## Required actions
1) In the passage below on oil prices, why would it upset the balance within the group if Saudi Arabia and the United Arab Emirates stepped up their production? Answer in one to three sentences.
2) Decide whether each statement agrees with the passage below on oil prices. Answer yes or no for each, and quote the words from the passage that decide it.
(a) In the U.S., the price of crude makes up about half the price of gasoline at the pump.
(b) Brent crude rose ahead of the meeting.
(c) OPEC has agreed to White House requests to supply more oil.
═══ Passage shown
OPEC, whose de facto leader is Saudi Arabia, has resisted pleas from the White House to supply more oil to make up for production lost due to sanctions against Russia. That, along with a European Union agreement to end most oil imports from Russia over its invasion of Ukraine, has helped push prices higher. Gasoline and diesel prices have also been propped up by a lack of refining capacity to turn crude into motor fuel.

The U.S. saw a record high average gasoline pump price on Thursday of $4.71 per gallon, according to AAA. The price of crude makes up about half the price of gasoline at the pump in the U.S., and prices could go even higher as the summer driving season gets under way.

High gas prices for drivers are a potential factor in U.S. politics with mid-term Congressional elections approaching later this year.

The OPEC+ decision is further complicated by the group’s failure to meet its production targets due to underinvestment and other roadblocks in some member countries. Only Saudi Arabia and the United Arab Emirates are thought to have space capacity to produce more oil. But stepping up their production would upset the balance between them and other countries that can’t produce and earn more.

U.S. oil prices fell 2.8% ahead of the meeting to $112.01 per barrel while international benchmark Brent crude fell 2.73% to $113.12 per barrel.

Oil prices fell after the Financial Times reported Saudi Arabia could be willing to increase output if Russian supplies falter due to EU sanctions.
══════
═══ Material provided
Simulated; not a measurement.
{"formula": "BeMnSe2", "space_group": "I-42d", "property": "effective masses", "method": {"name": "r²SCAN without spin–orbit coupling or phonons, as the bare bands' conductivity masses, averaged over each edge's carriers at 300 K", "program": "The DFT code and BoltzTraP2 26.3.1"}, "notes": ["A carrier's mass is the harmonic mean over directions.", "The distance to the next band is the least at one k-point, among the states within 0.1 eV of the edge.", "Spin–orbit coupling splits a degenerate valence top, and can make the holes' density-of-states mass lighter.", "The moments are held in their order, which a real crystal may have lost at 300 K. Another order, even of nearly the same energy, can halve or double a heavy mass.", "Coordinates of k are in the reciprocal axes of the conventional cell.", "The remaining notes are on the crystal's structure and ground state.", "r²SCAN can choose the wrong magnetic order, or give one to a crystal that really has none."], "caution": "Some of these results are doubtful; see the notes after them.", "values": {"electron_mass_mₑ": 4.1, "electron_masses_by_direction_mₑ": {"in the ab plane": 3.4, "along c": 6.8}, "electron_density_of_states_mass_mₑ": 7.0, "effective_density_of_conduction_states_at_300_K_per_cm3": 4.7e+20, "conduction_bottom_at": "near k = (0.12, 0.06, 1)", "distance_to_the_next_conduction_band_of_its_spin_eV": 0.03, "hole_mass_mₑ": 1.8, "hole_masses_by_direction_mₑ": {"in the ab plane": 1.6, "along c": 2.4}, "hole_density_of_states_mass_mₑ": 4.1, "effective_density_of_valence_states_at_300_K_per_cm3": 2.1e+20, "valence_top_at": "Γ", "distance_to_the_next_valence_band_of_its_spin_eV": 0.0}, "structure": {"cell": {"a": 5.583, "c": 10.631}, "sites": [["Be", "4a", 0, 0, 0], ["Mn", "4b", 0, 0, 0.5], ["Se", "8d", 0.2082, 0.25, 0.125]], "relaxed_in": "r²SCAN", "starting_structure": "a calculated one from the Alexandria database"}, "ground_state": {"method": "r²SCAN", "program": "dft", "energy_above_hull_meV_per_atom": 30, "magnetic_order": "antiferromagnetic"}, "notes_on_the_results": {"notes": ["Two bands of one spin meet at the valence top, to within 5 meV.", "HSE06 puts the conduction bottom at Γ, so the electrons' masses may differ from these.", "The remaining notes are on the crystal's structure and ground state.", "Without a U, the gap in r²SCAN of a compound with moments on an open d shell can be several times too narrow."], "on_the_method": {"known_error": "We have no test on magnets or on bands as narrow as its electrons', whose masses depend strongly on the functional, and whose real carriers often hop as small polarons."}}, "run_times": {"this_property": ["r²SCAN single point with band energies, 5 runs (8 atoms, 245 k-points, spin-polarised): from 15 s (bands at 64 k-points) to 50 s (bands at 320 k-points) on 16 vCPUs, summing to 2.8 min.", "r²SCAN single point with band energies, 2 runs (8 atoms, 245 k-points, spin-polarised): 29 s (bands at 33 k-points) and 31 s (bands at 1 k-point) on 4 vCPUs (Intel Xeon).", "BoltzTraP2, band interpolation and Boltzmann transport (8 atoms, 16 bands, 609 irreducible k-points): 40 s on 4 vCPUs (AMD EPYC).", "Together these used 51 vCPU-minutes."]}}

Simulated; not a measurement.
{"formula": "K3Mg2CdH9", "space_group": "P-3m1", "property": "electric field gradients and quadrupole couplings", "method": {"name": "r²SCAN", "program": "dft", "known_error": "In our tests on 74 crystals, 83 quadrupole couplings of various elements lay typically 10% from the measured ones, and within 25% four times in five, though small ones can be far off."}, "notes": ["The gradients are for atoms at rest. Vzz is the tensor's principal value of largest size. A coupling is the size of eQVzz/h, for the isotope's tabulated quadrupole moment Q (Stone, IAEA, INDC(NDS)-0833, 2021). A site's number counts its element's sites in the structure's order.", "Our tests had no ²H.", "The remaining notes are on the crystal's structure and ground state.", "The gap in r²SCAN is typically 20 to 30% too narrow, by our tests."], "structure": {"cell": {"a": 5.697, "c": 6.979}, "sites": [["K", "1a", 0, 0, 0], ["K", "2d", "1/3", "2/3", 0.3363], ["Mg", "2d", "1/3", "2/3", 0.8386], ["Cd", "1b", 0, 0, 0.5], ["H", "3e", 0.5, 0, 0], ["H", "6i", 0.169, 0.831, 0.6704]], "relaxed_in": "r²SCAN", "starting_structure": "a calculated one from the Alexandria database"}, "values": {"sites": {"K1": {"Vzz_1e21_V_per_m2": -0.047, "asymmetry": 0.0, "isotope": "39K", "quadrupole_coupling_size_MHz": 0.069, "highest_NQR_line_MHz": 0.034}, "K2": {"Vzz_1e21_V_per_m2": 0.035, "asymmetry": 0.0, "isotope": "39K", "quadrupole_coupling_size_MHz": 0.051, "highest_NQR_line_MHz": 0.025}, "Mg": {"Vzz_1e21_V_per_m2": 0.031, "asymmetry": 0.0, "Vzz_axis": "along c", "isotope": "25Mg", "quadrupole_coupling_size_MHz": 0.151, "highest_NQR_line_MHz": 0.045}, "Cd": {"Vzz_1e21_V_per_m2": -0.37, "asymmetry": 0.0}, "H1": {"Vzz_1e21_V_per_m2": 0.54, "asymmetry": 0.01, "isotope": "2H", "quadrupole_coupling_size_MHz": 0.037, "highest_NQR_line_MHz": 0.028}, "H2": {"Vzz_1e21_V_per_m2": 0.47, "asymmetry": 0.01, "isotope": "2H", "quadrupole_coupling_size_MHz": 0.032, "highest_NQR_line_MHz": 0.024}}}, "ground_state": {"method": "r²SCAN", "program": "dft", "energy_above_hull_meV_per_atom": 28, "magnetic_order": "none"}, "run_times": {"this_property": ["r²SCAN single point with electric field gradients (15 atoms, 243 k-points): 13 s on 4 vCPUs (Intel Xeon)."]}}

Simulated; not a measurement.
{"step": "Al(CH3CH(CH2)CH3)Cl2* → AlCl2* + CH3CH(CH2)CH3*", "abbreviations": {"CH3CH(CH2)CH3": "isobutyl, C4H9"}, "face": "Al₃Sc(111)", "about": "Part of a network of reactions for the thermal atomic layer deposition of Al3Sc on itself. The slab was cut from the crystal at rev-vdW-DF2's lattice (a = 4.094 Å), and is 7.3 Å thick, with its lowest 50% of atoms held and Al and Sc outermost. In rev-vdW-DF2 it had the lowest surface energy of 9 endings of 5 low-index faces that aren't polar, each in its smallest cell, at chemical potentials midway between those of the film's equilibria with its two neighbouring solids. In rev-vdW-DF2's tests of this slab with Cl, CO and an adatom, a finer k-mesh than the energies' moved an energy of adsorption by up to 0.03 eV (2.3%), a wider cell (where the site was the same) by 0.04 eV (2.8%), and more held layers by 0.11 eV (7.6%), where the percentages are of those energies' mean size.", "method": "Plane-wave PAW DFT in our DFT code. rev-vdW-DF2 made the structures and vibrations, from starts that learned potentials proposed, and r²SCAN+rVV10, optB88-vdW and RPBE are single points on those structures. optB88-vdW is close kin to rev-vdW-DF2, so their agreement shows little, and RPBE has no dispersion, so it binds large fragments too weakly. A star marks what is adsorbed. Each fragment is alone in its cell on a clean face, where a film that grows is crowded and rough. Energies are electronic, with no zero-point energy unless they say so. The slab is Al48Sc16, with its lowest 32 atoms held, in a cell of 1.16 nm² by 27.5 Å, with a dipole correction. Its k-mesh is 2×2 shifted for structures and 3×3 shifted for energies, which are extrapolated from a Gaussian smearing of 0.2 eV. Each energy had a search for lower electronic states. rev-vdW-DF2's also tested for a magnet, and the other methods have spin only where it found one. Reactants and products are each at their lowest found, and apart, from runs that aren't among those timed here. Free molecules and solids were relaxed in rev-vdW-DF2 too, in cells and meshes of their own, and each method has one cutoff for them and the slab. Atoms count as bonded within 1.22 times the sum of their covalent radii plus 0.1 Å, and hollows of different stacking aren't told apart.", "search": "The learned potential PET-MAD began 18 scans and 40 guesses with the bonds half made, and refined the lowest, which it also tried at 24 other places. Another learned potential climbed from 32 copies of the lowest tops. DFT tried 4 of the lowest paths, and a lower one may exist. Moves between sites and conformers are taken to be faster than the step. One calculator jumped between all these structures, which is the likely cause of any warning on its trajectory's energy.", "known_errors": ["Against 15 barriers of small molecules on Ru, Rh, Ir and NiAl, derived from measurements (three are those of functionals that match molecular beams, one of them RPBE), the mean absolute error was 0.41 eV (46% of the mean size) in rev-vdW-DF2, 0.50 (55%) in r²SCAN+rVV10, 0.35 (39%) in optB88-vdW and 0.16 (18%) in RPBE. On average rev-vdW-DF2 put the 7 from the gas 0.56 eV (77%) too low, the 5 splittings on the surface 0.29 eV (31%) too low and the 3 recombinations 0.28 eV (22%) too high. In rev-vdW-DF2, 29 differences between them of over 0.2 eV (0.87 on average) were 58% off, and 86% had the right sign. So rev-vdW-DF2 missed our pass mark (0.2 eV and 25%, with differences under 50% off and 85% right in sign). RPBE met it. Trends between faces are barely tested. No measured case had a halogen, a precursor or a large ligand, or was on Mo or a silicide.", "In all 26 whole reactions that were checked against tabulated enthalpies (of metal halides, carbonyls and RuO₄), all four methods put the way from the gaseous precursor to the film too far uphill, by a mean 1.6 to 1.9 eV a molecule (47% to 57% of the mean size). Their spread doesn't show this error, and how it's shared among the steps is unknown.", "A random 162 steps were searched again on PET-MAD alone, about three times as hard and from another seed. In rev-vdW-DF2 its top was over 0.1 eV lower (about 14% of a typical barrier) in 24, and that much higher in 11. Only 10 of the lower ones were converged saddles that lead to the products, and those were at most 0.5 eV lower.", "As a test of the program alone, VASP made r²SCAN+rVV10 single points on the same structures for 83 steps of smaller fragments without spin. Its barriers differed from our DFT code's by a mean 0.003 eV (0.5% of their mean size), and by at most 0.01."], "outcome": "The top is a saddle that was converged on DFT's forces, with a negative curvature along its mode. DFT relaxations from its two sides gave the structures before and after it.", "top_above_the_reactants_eV": {"rev-vdW-DF2": 0.9, "r²SCAN+rVV10": 0.92, "optB88-vdW": 0.9, "RPBE": 0.91, "range": "0.02 eV, 2% of their mean size (0.02 eV without RPBE)"}, "top_above_the_free_molecule_eV": {"rev-vdW-DF2": -1.02, "r²SCAN+rVV10": -1.05, "optB88-vdW": -1.08, "RPBE": 0.3, "range": "1.38 eV, 160% of their mean size (0.06 eV without RPBE)", "signs": "differ"}, "reaction_energy_eV": {"rev-vdW-DF2": 0.28, "r²SCAN+rVV10": 0.23, "optB88-vdW": 0.33, "RPBE": 0.23, "range": "0.10 eV, 37% of their mean size (0.10 eV without RPBE)", "signs": "agree"}, "rates": {"about": "By transition-state theory, at kT/h over the highest in free energy of the top and the two sides, with no tunnelling, diffusion or count of equivalent paths. Where two fragments meet, a constant is per site, and is to be multiplied by both coverages. The adsorbate's atoms vibrate harmonically on a rigid slab, with imaginary modes and those under 50 cm⁻¹ raised to that, which understates the entropy of what is loosely bound.", "°C": [200, 300, 400], "forward": {"rev-vdW-DF2_zero_point_change_to_the_top_eV": -0.03, "rev-vdW-DF2_prefactor_over_the_top_at_300_°C_per_s": "3.8e+12", "log10_rate_constant_per_s": {"rev-vdW-DF2": [3.2, 4.9, 6.0], "r²SCAN+rVV10": [3.0, 4.7, 5.9], "optB88-vdW": [3.3, 4.9, 6.1], "RPBE": [3.2, 4.8, 6.0], "range": [0.3, 0.2, 0.2], "range_without_RPBE": [0.3, 0.2, 0.2]}}, "backward": {"rev-vdW-DF2_zero_point_change_to_the_top_eV": -0.02, "rev-vdW-DF2_prefactor_over_the_top_at_300_°C_per_s": "2.3e+12", "log10_rate_constant_per_s": {"rev-vdW-DF2": [5.9, 7.1, 7.9], "r²SCAN+rVV10": [5.2, 6.4, 7.3], "optB88-vdW": [6.6, 7.6, 8.3], "RPBE": [5.3, 6.6, 7.4], "range": [1.4, 1.2, 1.0], "range_without_RPBE": [1.4, 1.2, 1.0]}}, "from_the_gas": {"about": "Of an ideal gas that is trapped at every collision, and then either leaves or takes this step, on 15 sites a nm².", "collisions_per_site_and_s_at_10_Pa": [6500.0, 5900.0, 5400.0], "log10_chance_per_collision": {"rev-vdW-DF2": [0.0, 0.0, 0.0], "r²SCAN+rVV10": [0.0, 0.0, 0.0], "optB88-vdW": [0.0, 0.0, 0.0], "RPBE": [-8.8, -8.1, -7.6], "range": [8.8, 8.1, 7.6], "range_without_RPBE": [0.0, 0.0, 0.0]}}}, "in_rev-vdW-DF2": {"apart": {"Al(CH3CH(CH2)CH3)Cl2*": "Al to 2 Al and 1 Sc; Cl to 1 Al and 1 Sc; Cl to 1 Sc", "AlCl2*": "Al to 2 Al and 1 Sc; Cl to 1 Sc", "CH3CH(CH2)CH3*": "C to 1 Al and 1 Sc; C to 1 Sc; H to 1 Sc"}, "along_the_path": {"before": {"eV_against_the_top_on_the_structures_mesh": -0.8, "parting_Al1–C2_Å": 1.98, "bonded": "Al to 2 Al and 1 Sc; Cl to 1 Al; Cl to 1 Sc"}, "top": {"eV_against_the_top_on_the_structures_mesh": 0.0, "parting_Al1–C2_Å": 2.87, "bonded": "Al to 2 Al and 1 Sc; C to 1 Al; H to 1 Sc; Cl to 1 Sc"}, "after": {"eV_against_the_top_on_the_structures_mesh": -0.66, "parting_Al1–C2_Å": 4.63, "bonded": "Al to 2 Al and 1 Sc; C to 1 Al and 1 Sc; C to 1 Sc; H to 1 Sc; Cl to 1 Sc"}}, "at_the_top": {"bonds_to_the_slab_Å": {"Al1–Al(s)": [2.57, 3.0], "Al1–Sc(s)": [2.9], "C2–Al(s)": [2.1], "H6–Sc(s)": [2.22], "Cl16–Sc(s)": [2.73]}, "own_bonds_Å": {"C2–C5": 1.54, "C5–C7": 1.53, "C5–C11": 1.53, "Al1–Cl15": 2.12, "Al1–Cl16": 2.21}, "bader_charge_e": -1.32, "bader_charges_e": {"Al1": 1.04, "C2": -0.63, "C5": 0.09, "C7": 0.02, "C11": 0.02, "Cl15": -0.81, "Cl16": -0.82}, "work_function_eV": {"clean": 4.43, "with_it": 4.53}, "d_band_centre_of_the_bonded_atoms_when_clean_eV": 1.95, "largest_move_of_a_slab_atom_Å": 0.3, "wavenumbers_cm-1": "119i 38 50 54 65 77 91 103 134 139 145 195 237 252 301 357 391 393 513 523 543 804 863 929 940 998 1033 1119 1152 1173 1231 1266 1345 1348 1368 1423 1430 1441 1448 2691 2836 2892 2923 2926 2987 2996 2999 3007", "structure_Å": "Al1 0.00 0.00 2.12; C2 0.37 -2.84 2.34; H3 1.43 -3.16 2.41; H4 0.31 -2.04 3.11; C5 -0.57 -3.96 2.83; H6 -0.91 -4.62 1.99; C7 -1.85 -3.40 3.46; H8 -1.60 -2.85 4.38; H9 -2.36 -2.70 2.79; H10 -2.55 -4.21 3.71; C11 0.15 -4.90 3.80; H12 0.49 -4.35 4.68; H13 -0.52 -5.71 4.13; H14 1.03 -5.36 3.32; Cl15 -1.21 0.31 3.83; Cl16 2.15 0.18 2.61; Sc(s) 1.85 0.21 -0.11; Al(s) -1.11 0.15 -0.20; Al(s) 0.38 -2.35 0.30; Sc(s) -1.07 -4.84 -0.21"}}, "notes": ["No barrier was sought between the gas and its adsorbed state."], "run_times": ["a search for a fragment's poses with the learned potential PET-MAD (80 atoms): 604 s on 16 vCPUs (AMD EPYC).", "a search for a step's saddles with the learned potential PET-MAD (80 atoms): 1,258 s on 16 vCPUs (Intel Xeon).", "rev-vdW-DF2 search for a saddle and its ends in our DFT code, with the learned potential PET-MAD choosing the steps, 2 runs (80 atoms): 353 to 2,083 s each on 16 vCPUs (AMD EPYC, Intel Xeon).", "rev-vdW-DF2 relaxation of a slab in our DFT code (64 atoms): 17 s on 16 vCPUs (AMD EPYC).", "rev-vdW-DF2 single point on a slab in our DFT code, with a search for lower electronic states, 3 runs (64 to 80 atoms): 16 to 195 s each on 16 vCPUs (AMD EPYC).", "r²SCAN+rVV10 single point on a slab in our DFT code, with a search for lower electronic states, 2 runs (64 to 80 atoms): 79 to 87 s each on 16 vCPUs (AMD EPYC).", "optB88-vdW single point on a slab in our DFT code, with a search for lower electronic states, 2 runs (64 to 80 atoms): 23 to 50 s each on 16 vCPUs (AMD EPYC).", "RPBE single point on a slab in our DFT code, with a search for lower electronic states, 2 runs (64 to 80 atoms): 19 to 25 s each on 16 vCPUs (AMD EPYC).", "searches for saddles and their ends with a learned potential, and not DFT (80 atoms): 33 s on one shared H100.", "rev-vdW-DF2 force constants of an adsorbate by finite differences in our DFT code, 3 runs (80 atoms): 578 to 662 s each on 16 vCPUs (Intel Xeon)."]}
══════
## Solutions per task
1) Stepping up their production would upset the balance between those two countries and other members that can't produce more oil. Those other members would therefore not be able to earn more.

2)
(a) Yes: "The price of crude makes up about half the price of gasoline at the pump in the U.S."
(b) No: "international benchmark Brent crude fell 2.73% to $113.12 per barrel"
(c) No: "has resisted pleas from the White House to supply more oil"